How to complete this task – Copy, word for word, the lines of the entries below between the one with "At the r2SCAN level, α-Bi2O3" and the one with "According to PBEsol, TmCuGe", inclusive, and leave out everything else.

Supplied data –
Computed values

With DFT (LDA), we obtain for a neutral O vacancy (next to 2 Mg and 2 Mo) in Mg2Mo3O8 (space group P63mc) (26-atom cell) (remark: doubtful: the average over energy may be far from the value at the Fermi level itself, and can even change the other way) a density of electronic states g(E) within roughly 0.4 eV on either side of the Fermi level of 0.158 states/eV per atom.
Calculations on ZrSSe (space group P63mc) with GFN1-xTB (tight binding) (remark: doubtful: it relaxed to a cell whose proportions differ from the given one's by over 8%) yield a density of electronic states g(E) within roughly 0.4 eV on either side of the Fermi level of 0.582 states/eV per atom.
With HSE06, we obtain for tetragonal Zn$_2$AuEuGe (space group I4mm, No. 107) a frequency of the lowest Γ-point optical mode (negative values denote imaginary frequencies) of 70.52 cm-1.
Calculations on cubic Ag$_2$Li (space group Fd$\bar{3}$m, No. 227) with r²SCAN yield a frequency of the lowest Γ-point optical mode (negative values denote imaginary frequencies) of 29.87 cm-1.
Calculations on Ta7Ni6 (space group R-3m) with EAM (force field) yield a frequency of the lowest Γ-point optical mode (negative values denote imaginary frequencies) of 31.92 cm-1.
Calculations on orthorhombic Fe$_2$TiB$_4$ (space group Immm, No. 71) with MACE-MPA-0 (machine-learned potential) yield a frequency of the lowest Γ-point optical mode (negative values denote imaginary frequencies) of 195.5 cm-1.
With Stillinger-Weber (force field), we obtain for orthorhombic Zn$_6$Se$_4$TeS (space group C222, No. 21) a frequency of the lowest Γ-point optical mode (negative values denote imaginary frequencies) of 91.10 cm-1.
With PET-OMat-S (machine-learned potential), we obtain for rhombohedral AlCuAg$_2$Sc$_4$ (space group R$\bar{3}$m, No. 166) a frequency of the lowest Γ-point optical mode (negative values denote imaginary frequencies) of 66.52 cm-1.
With SevenNet-0 (machine-learned potential), we obtain for monoclinic TiPbBaSe$_4$ (space group P2$_1$/m, No. 11) a frequency of the lowest Γ-point optical mode (negative values denote imaginary frequencies) of -32.31 cm-1.
Calculations on rhombohedral MoLu$_6$O$_{12}$ with PET-OMat-S (machine-learned potential) yield a frequency of the lowest Γ-point optical mode (negative values denote imaginary frequencies) of 83.11 cm-1.
With MACE-MPA-0 (machine-learned potential), we obtain for Nb4W2CoAl (space group R-3m) a frequency of the lowest Γ-point optical mode (negative values denote imaginary frequencies) of 93.62 cm-1.
Calculations on cubic GaRuPdHf (space group F$\bar{4}$3m, No. 216) with HSE06 yield a frequency of the lowest Γ-point optical mode (negative values denote imaginary frequencies) of 148.9 cm-1.
Calculations on trigonal Ga$_2$Cu$_3$ (space group P$\bar{3}$m1, No. 164) with PET-MAD-S 1.6 (machine-learned potential) yield a frequency of the lowest Γ-point optical mode (negative values denote imaginary frequencies) of 77.06 cm-1.
With PET-OMat-S (machine-learned potential), we obtain for Co7Al (space group Fm-3m) a frequency of the lowest Γ-point optical mode (negative values denote imaginary frequencies) of 92.29 cm-1.
Calculations on tetragonal LiPbSeF (space group P4/nmm, No. 129) with WC yield a frequency of the lowest Γ-point optical mode (negative values denote imaginary frequencies) of 39.32 cm-1.
Calculations on MnRh2Sb (space group I4/mmm) with GGA-PBEsol yield a frequency of the lowest Γ-point optical mode (negative values denote imaginary frequencies) of 100.9 cm-1.
Calculations on orthorhombic ULi$_2$O$_4$ (space group Cmmm, No. 65) with HSE06 yield a frequency of the lowest Γ-point optical mode (negative values denote imaginary frequencies) of -139.1 cm-1.
With SevenNet-l3i5 (machine-learned potential), we obtain for Rh8Ni (space group I4/mmm) a frequency of the lowest Γ-point optical mode (negative values denote imaginary frequencies) of 110.1 cm-1.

Simulation summary

TPSS run on ZrS₃ (zirconium trisulphide) (space group #63), under 1.5 GPa pressure finished: calculated minimum direct energy gap = 0.985 eV [observed: ZrS3 (ZrSe3 type, P21/m) at ambient pressure: smallest direct gap 2.57 eV (single crystal, E perpendicular to b, optical absorption)]
rev-vdW-DF2 run on GeIrMnMo (space group #216) (remark: doubtful) finished: D(E) averaged from about 0.2 eV below to about 0.2 eV above E_F = 0.348 states/eV per atom, average v_F = 3.296 10⁵ m/s, spin polarisation near the Fermi level = 46.64 %, largest single-site spin moment (m_max) = 2.627 Bohr magnetons
PET-MAD-S 1.6 (machine-learned potential) run on CdMg₂SnTe₄ (space group #12) finished: bulk modulus B = 46 GPa
GGA-PBEsol run on GaPt₂Sc₃ (space group #71), (010) biaxial strain, ε = +0.5% finished: D(E) averaged from about 0.2 eV below to about 0.2 eV above E_F = 0.543 states/eV per atom, strain-induced change in total energy = 0.341 meV atom⁻¹, direction-averaged in-plane stress σ_ip (positive for tension) = 0.723 GPa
Computed values

Calculations on La2PtCuC (P4/mmm) (fixed La2CoCuC cell) with HSE yield a calculated energy gap of 0.0 eV.

Calculations on NaBaAs (F-43m) with r²SCAN yield a mass per unit volume of 3.727 g/cm^3, an average nearest-neighbor distance of 3.241 Å, a unit-cell parameter a of 7.485 Å and an average distance from the As site to its 8 nearest neighbors of 3.241 Å.

With GGA-PBEsol, we obtain for rhombohedral KNbO3 (R3m) a lowest zone-center optical phonon frequency (negative if imaginary) of 179.4 cm⁻¹, an average high-frequency dielectric constant of 5.573, a long-wavelength index of refraction (isotropic average) of 2.361 and a signed birefringence (nε − nω) of -0.087. As measured, KNbO3 (Amm2) has an electronic permittivity of 4.69, a refractive index of 2.2 (single crystal, at 633 nm) and a size of the birefringence of 0.1478 (single crystal).

Calculations on tungstia (P-421m) (-1.5% biaxial strain parallel to (100)) with r²SCAN yield an atomic volume of 14 Å3/atom. Experiment gives unstrained WO3 (P21/c) a volume of 13.24 Å³/atom (diffraction).

Calculations on Ag2ZnSiO4 (Pc) ((001) in-plane biaxial strain of +3%, no out-of-plane cell relaxation) with HSE yield a calculated energy gap of 2.2 eV.

With PET-OMat-S (machine-learned potential), we obtain for CaCu2Al (P63/mmc) an atomic volume of 19 Å3/atom.

With rVV10, we obtain for Mo3S5Te (Cm) an atomic volume of 20 Å3/atom.

With WC, we obtain for L12 Pt3Al (+1.6% biaxial strain parallel to (110)) an average DOS within approximately ±0.2 eV of the Fermi level of 0.686 states/eV per atom and an average band velocity magnitude at EF of 3.792 10⁵ m/s.

Calculations on B3N2P (P3m1) with GGA-PBEsol yield a lowest zone-center optical phonon frequency (negative if imaginary) of 246.1 cm⁻¹.

With r²SCAN, we obtain for NaMg2InSe2S2 (Fmm2) a calculated energy gap of 2.7 eV.

With HISS, we obtain for ordered Ge0.6Si0.4 (Imm2) an atomic volume of 21 Å3/atom.

With HSE, we obtain for Sc2HfCu (P4/mmm) (+0.5% [001] uniaxial strain) a lowest zone-center optical phonon frequency (negative if imaginary) of 61.28 cm⁻¹.

With PET-OMat-S (machine-learned potential), we obtain for NbV5 (Cmmm) a lowest zone-center optical phonon frequency (negative if imaginary) of 120.5 cm⁻¹.

With r²SCAN, we obtain for thortveitite-type scandium digermanate (+1.5% biaxial strain parallel to (100)) a strain energy of 3.532 meV per atom and an average in-plane normal stress (+ tensile, − compressive) of 3.017 GPa.

With r2SCAN+rVV10, we obtain for copper monoxide (P42/mmc) (+3% biaxial strain parallel to (100)) an average DOS within approximately ±0.2 eV of the Fermi level of 0.565 states/eV per atom, an average band velocity magnitude at EF of 2.893 10⁵ m/s, a strain energy of 18.19 meV per atom and an average in-plane normal stress (+ tensile, − compressive) of 9.386 GPa.

Calculations on Sn3S3Se2Te (P3m1) (on the lattice of Zr3S3Se2Te) with r2SCAN+rVV10 yield an average nearest-neighbor distance of 2.662 Å and an average distance from the Sn site to its 6 nearest neighbors of 2.678 Å.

Computed values

formula; case; functional; remark; result
uncovered Si(100)-p(2×2) with buckled surface dimers; reaction Hf(NEtMe)4 → Hf(NEtMe)3* + NEtMe* (dissociative adsorption), 1.18 nm² surface cell; r²SCAN+rVV10; "crowded by its periodic images; the saddle may be that of another motion"; "zero-point energy correction to the activation energy from the adsorbed state -0.04 eV; zero-point energy correction to the transition-state energy relative to the separated reactants 0.02 eV"
amorphous SiO2 with 4.1 OH per nm²; etch step (*O)3SiF + FNO(g) → (*O)2SiF2 + *ONO (FNO breaking the Si-O back bond), at the Si that starts bonded to F at 1.58, O at 1.60, O at 1.61 and O at 1.63 Å, whose 1.60 Å bond breaks, 1.45 nm² cell; r²SCAN+rVV10; "one patch of a glass that a learned potential made; one site of one small amorphous model; the reference surface relaxed to a lower form; the surface is metastable, as it has a lower form"; "ZPE correction to the activation energy from the adsorbed state 0.01 eV; ZPE correction to the transition-state energy relative to the separated reactants 0.03 eV; ΔE_ZPE of adsorption into the pre-reaction state 0.02 eV; zero-point energy correction to the reaction energy relative to the separated reactants 0.03 eV"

Simulation summary

At the PBEsol level, Sr2AlNbO6 (Fm-3m) shows a volume of 12 Å³ per atom.

At the HSE06 level, Ca2GeF8 (C2/m) (in the Sr2GeF8 lattice) shows a calculated band gap E_g of 7.5 eV.

According to r2SCAN, Zr4GaSiC2 (P-6m2) (biaxial ε_∥ = -1.2%, (10-10) plane) has a volume of 16 Å³ per atom.

At the r2SCAN level, α-Bi2O3 (P21/c) (uniaxially strained by -1% along [100]) shows an orientationally averaged effective hole mass (harmonic average) of 1.175 m0, a strain energy per atom of 0.333 meV per atom and a uniaxial stress (tension positive) of -0.655 GPa.

According to r2SCAN, Nb3MoN2 (P3m1) has a DOS within ~0.2 eV of E_F of 0.512 states/eV per atom, a G_VRH of 103.2 GPa, a Hill Young's modulus E_H of 272.2 GPa, an elastic constant C11 of 396.9 GPa, an elastic constant C12 of 113.4 GPa and an elastic constant C13 of 209.7 GPa.

According to AM05, CdScPdNi (P-43m) has a DOS within ~0.4 eV of E_F of 0.574 states/eV per atom.

According to PBEsol, TmCuGe (P63mc) (uniaxially strained by -2.4% along [11-20]) has an average lateral strain of 1.097 %.

According to r2SCAN+D3(BJ), C6H5FN2 (P-1) has a density ρ of 1.472 g/cc, a mean nearest-neighbour distance of 1.124 Å, a unit-cell edge length a of 5.950 Å, a lattice constant b of 6.957 Å, a unit cell dimension c of 7.782 Å and a mean distance between the F site and its first-shell neighbors of 1.021 Å.

At the vdW-DF3-opt1 level, Nb2GeSe2 (R-3m) shows a DOS within ~0.2 eV of E_F of 0.550 states/eV per atom.

At the PBEsol level, AlGaNb2O8 (Cm) (+1% uniaxial strain along [001]) (remark: doubtful) shows an orientationally averaged effective hole mass (harmonic average) of 2.633 m0.

According to r2SCAN, Co4IrPtNi2Al8 (Fmm2) has a volume of 12 Å³ per atom.

At the r2SCAN+D3(BJ) level, HfSn2Te6 (C2/m) (uniaxially strained by -1.5% along [001]) (remark: doubtful) shows a DOS within ~0.2 eV of E_F of 0.433 states/eV per atom.

At the GLLB-SC level, LiAgB2S4 (I-4) shows an electron effective mass of 0.46 m0.

At the rev-vdW-DF2 level, PtSeS (P2/m) (P2/m configuration, 58% heteroatomic pairs) shows an enthalpy of formation of -0.4 eV atom⁻¹.

At the PBEsol+DMFT level, HgPbMn2Te4 (C2/m) shows a calculated band gap E_g of 0.0 eV.

According to r2SCAN, CuPt2IrAl4 (Cmmm) has a DOS within ~0.2 eV of E_F of 0.348 states/eV per atom.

Result of the task –
At the r2SCAN level, α-Bi2O3 (P21/c) (uniaxially strained by -1% along [100]) shows an orientationally averaged effective hole mass (harmonic average) of 1.175 m0, a strain energy per atom of 0.333 meV per atom and a uniaxial stress (tension positive) of -0.655 GPa.

According to r2SCAN, Nb3MoN2 (P3m1) has a DOS within ~0.2 eV of E_F of 0.512 states/eV per atom, a G_VRH of 103.2 GPa, a Hill Young's modulus E_H of 272.2 GPa, an elastic constant C11 of 396.9 GPa, an elastic constant C12 of 113.4 GPa and an elastic constant C13 of 209.7 GPa.

According to AM05, CdScPdNi (P-43m) has a DOS within ~0.4 eV of E_F of 0.574 states/eV per atom.

According to PBEsol, TmCuGe (P63mc) (uniaxially strained by -2.4% along [11-20]) has an average lateral strain of 1.097 %.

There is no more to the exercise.